Activity:
Please return every line of the records below that holds the word "cell".

Data listing:

Ga -12.192 18.353 12.172
Ga -15.26 21.36 12.227
Sb -13.733 4.583 13.739
Sb -16.769 7.644 13.736
Sb -10.685 7.63 13.738
Sb -19.832 10.695 13.736
Sb -13.714 10.674 13.727
Sb -22.891 13.741 13.74
Sb -10.614 13.724 13.667
Sb -4.576 13.74 13.736
Sb -16.803 13.754 13.726
Sb -19.848 16.792 13.736
Sb -7.599 16.81 13.719
Sb -13.76 16.854 13.67
Sb -16.796 19.838 13.746
Sb -10.668 19.861 13.723
Sb -13.732 22.901 13.735
Sb -7.643 10.685 13.75
Ga -11.834 15.642 14.93
Ga -18.301 9.168 15.246
Ga -15.339 12.132 15.19
Ga -12.212 9.14 15.271
Ga -6.108 9.161 15.269
Ga -21.365 12.211 15.261
Ga -9.15 12.223 15.286
Ga -18.332 15.261 15.266
Ga -21.369 18.314 15.268
Ga -15.254 18.332 15.278
F -12.793 14.58 16.25
Sb -13.736 7.628 16.798
Sb -16.813 10.666 16.824
Sb -10.69 10.678 16.786
Sb -19.848 13.739 16.794
Sb -7.611 13.746 16.785
Sb -22.893 16.793 16.794
Sb -16.791 16.784 16.776
Sb -10.548 16.922 16.796
Sb -19.84 19.84 16.788
Sb -13.73 19.866 16.781
Sb -16.785 22.9 16.785
Sb -14.114 13.338 17.179
Ga -9.146 15.253 18.298
Ga -18.309 18.316 18.312
Ga -21.359 21.366 18.316
Ga -15.376 15.289 18.423
Ga -12.181 12.072 18.451
Sb -10.693 13.748 19.838
Sb -19.834 16.792 19.838
Sb -13.707 16.778 19.824
Sb -22.884 19.842 19.842
Sb -16.78 19.84 19.834
Sb -19.833 22.895 19.834
Sb -13.763 10.604 19.935
Sb -16.853 13.711 19.916
Ga -15.242 18.313 21.344
Ga -9.15 12.211 21.353
Ga -21.351 18.321 21.362
Ga -18.307 21.365 21.358
Sb -13.733 13.737 22.905
Sb -16.764 16.801 22.886
Sb -19.827 19.848 22.888
Sb -22.88 22.906 22.893

A periodic cell (FGa64Sb64, charge +1), relaxed in r2SCAN+rVV10:
129
Lattice="-12.2093 0 12.2093 0 12.2093 12.2093 -12.2093 12.2093 0" pbc="T T T"
Ga -6.108 6.113 0.013
Ga -9.155 9.16 0.009
Ga -12.204 12.209 0.009
Ga -6.101 3.052 3.056
Ga -9.152 6.117 3.068
Ga -12.208 9.157 3.061
Sb -4.57 4.581 4.578
Sb -7.616 7.636 4.586
Sb -10.677 10.685 4.579
Sb -13.74 13.736 4.57
Ga -9.146 3.038 6.114
Ga -6.093 6.101 6.109
Ga -9.142 9.168 6.096
Ga -18.314 12.208 6.107
Ga -12.209 12.208 6.086
Ga -15.253 15.26 6.103
Ga -12.218 6.143 6.161
Sb -7.611 4.563 7.629
Sb -4.539 7.612 7.624
Sb -13.766 10.698 7.595
Sb -7.567 10.661 7.605
Sb -16.784 13.741 7.627
Sb -10.688 13.739 7.61
Sb -13.718 16.781 7.625
Sb -10.645 7.649 7.661
Ga -12.33 9.113 9.114
Ga -9.079 12.251 9.068
Ga -12.207 3.052 9.168
Ga -9.132 6.073 9.166
Ga -6.05 9.133 9.155
Ga -21.364 12.208 9.166
Ga -15.285 12.193 9.155
Ga -3.043 12.211 9.167
Ga -18.3 15.254 9.171
Ga -12.177 15.277 9.157
Ga -6.138 15.261 9.181
Ga -15.235 18.297 9.166
Ga -12.205 21.369 9.167
Sb -10.323 10.297 10.331
Sb -13.731 13.738 10.649
Sb -10.673 4.573 10.69
Sb -7.488 7.504 10.662
Sb -13.764 7.614 10.72
Sb -16.808 10.687 10.683
Sb -4.564 10.682 10.691
Sb -19.834 13.735 10.688
Sb -7.655 13.729 10.724
Sb -16.738 16.751 10.688
Sb -10.684 16.81 10.692
Sb -13.729 19.841 10.691
F -11.025 11.399 11.936
Ga -12.203 6.086 12.21
Ga -8.99 8.98 12.2
Ga -15.29 9.174 12.211
Ga -18.315 12.213 12.222
Ga -6.096 12.199 12.21
Ga -15.237 15.244 12.226
Ga -21.354 15.255 12.216
Ga -9.18 15.291 12.229
Ga -3.058 15.258 12.207
Ga -12.211 18.322 12.228
Ga -15.251 21.361 12.219
Ga -18.223 18.234 12.253
Ga -12.477 12.54 12.594
Sb -13.739 4.575 13.733
Sb -16.787 7.638 13.748
Sb -10.674 7.626 13.713
Sb -19.836 10.685 13.745
Sb -7.652 10.688 13.71
Sb -22.883 13.736 13.741
Sb -16.781 13.733 13.747
Sb -4.581 13.737 13.736
Sb -19.827 16.774 13.748
Sb -7.629 16.797 13.75
Sb -10.679 19.846 13.748
Sb -13.729 22.894 13.742
Sb -13.806 10.667 13.821
Sb -13.739 16.803 13.756
Sb -16.778 19.85 13.755
Sb -10.681 13.898 13.9
Ga -12.207 3.048 15.256
Ga -15.252 6.106 15.261
Ga -18.307 9.168 15.272
Ga -12.175 9.163 15.265
Ga -6.131 9.158 15.252
Ga -21.356 12.211 15.268
Ga -15.297 12.23 15.331
Ga -9.176 12.206 15.267
Ga -3.058 12.203 15.257
Ga -18.304 15.256 15.278
Ga -21.36 18.311 15.255
Ga -15.266 18.32 15.285
Ga -12.238 15.385 15.4
Sb -13.709 7.625 16.776
Sb -16.787 10.674 16.823
Sb -10.682 10.692 16.806
Sb -19.827 13.729 16.799
Sb -7.626 13.73 16.781
Sb -13.748 13.761 16.836
Sb -22.89 16.787 16.777
Sb -16.788 16.79 16.803
Sb -19.846 19.839 16.787
Sb -13.728 19.845 16.804
Sb -16.805 22.894 16.775
Sb -10.659 16.859 16.875
Ga -15.229 9.145 18.313
Ga -18.277 12.23 18.319
Ga -12.211 12.217 18.331
Ga -21.358 15.267 18.304
Ga -24.403 18.31 18.313
Ga -18.323 18.311 18.316
Ga -21.363 21.362 18.319
Ga -15.292 21.353 18.297
Ga -15.276 15.281 18.357
Sb -13.731 10.685 19.849
Sb -19.848 16.789 19.845
Sb -22.894 19.846 19.845
Sb -16.801 19.839 19.843
Sb -19.843 22.898 19.841
Sb -16.793 13.75 19.881
Sb -10.679 13.739 19.852
Sb -13.736 16.804 19.872
Ga -21.364 18.322 21.367
Ga -15.291 18.31 21.378
Ga -18.327 21.362 21.364
Sb -13.729 13.738 22.903
Sb -16.809 16.787 22.908
Sb -19.842 19.843 22.901
Sb -22.888 22.896 22.903

A periodic cell (FGa27Sb27, charge +1), relaxed in HSE06:
55
Lattice="9.157 0 -9.157 0 9.157 -9.157 9.157 9.157 0" pbc="T T T"
Sb 16.684 16.667 -16.758
Sb 13.725 13.718 -16.721
Sb 10.259 10.405 -16.38
Ga 18.276 15.213 -15.226
Ga 12.162 9.076 -15.084
Sb 7.752 10.61 -13.853
Sb 13.7 10.682 -13.681
Sb 16.749 13.706 -13.693
Sb 13.719 16.794 -13.7
Sb 10.653 7.513 -13.64
Sb 10.71 13.813 -13.642
Ga 6.083 6.099 -12.182
Ga 9.171 9.118 -12.169
Ga 15.224 9.127 -12.174
Ga 12.193 12.207 -12.154
Sb 4.757 10.689 -10.863
Sb 10.625 4.566 -10.679
Sb 7.602 7.636 -10.663
Sb 13.708 7.596 -10.654
Sb 10.67 10.671 -10.656
Sb 16.732 10.681 -10.653
Sb 7.65 13.73 -10.689
Sb 13.699 13.769 -10.646
Sb 10.674 16.859 -10.608
Ga 6.056 15.18 -9.165
Ga 3.011 6.119 -9.113
Ga 9.146 6.134 -9.14
Ga 12.196 9.137 -9.139
Ga 18.129 9.062 -9.123
Ga 6.093 9.187 -9.144
Ga 9.151 12.204 -9.141
Ga 15.209 12.205 -9.141
F 2.557 10.849 -8.712
Sb 7.538 4.659 -7.665
Sb 10.663 7.641 -7.605
Sb 4.5 7.712 -7.627
Sb 7.625 10.685 -7.615
Sb 13.71 10.673 -7.615
Sb 10.661 13.731 -7.606
Ga 3.042 3.05 -6.093
Ga 9.131 3.321 -6.083
Ga 12.193 6.133 -6.084
Ga 6.038 6.189 -6.109
Ga 15.224 9.121 -6.112
Ga 9.134 9.158 -6.079
Ga 6.094 12.163 -6.07
Sb 4.595 4.577 -4.598
Sb 7.606 7.645 -4.556
Sb 10.669 10.685 -4.573
Ga 6.266 3.073 -3.208
Ga 3.037 0.028 -3.036
Ga 3.065 6.03 -3.012
Ga 9.152 6.181 -2.987
Ga 9.127 12.162 -3.038
Ga 3.376 3.269 -0.323

A periodic cell (FGa27Sb27, net moment 1 μB), relaxed in HSE06:
55
Lattice="9.157 0 -9.157 0 9.157 -9.157 9.157 9.157 0" pbc="T T T"
Ga 15.202 15.195 -18.292
Sb 16.704 16.7 -16.788
Sb 13.706 13.717 -16.718
Sb 10.112 10.179 -16.217
Ga 6.118 9.153 -15.259
Ga 15.25 12.176 -15.224
Ga 18.287 15.253 -15.238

Written solution:
A periodic cell (FGa64Sb64, charge +1), relaxed in r2SCAN+rVV10:
A periodic cell (FGa27Sb27, charge +1), relaxed in HSE06:
A periodic cell (FGa27Sb27, net moment 1 μB), relaxed in HSE06:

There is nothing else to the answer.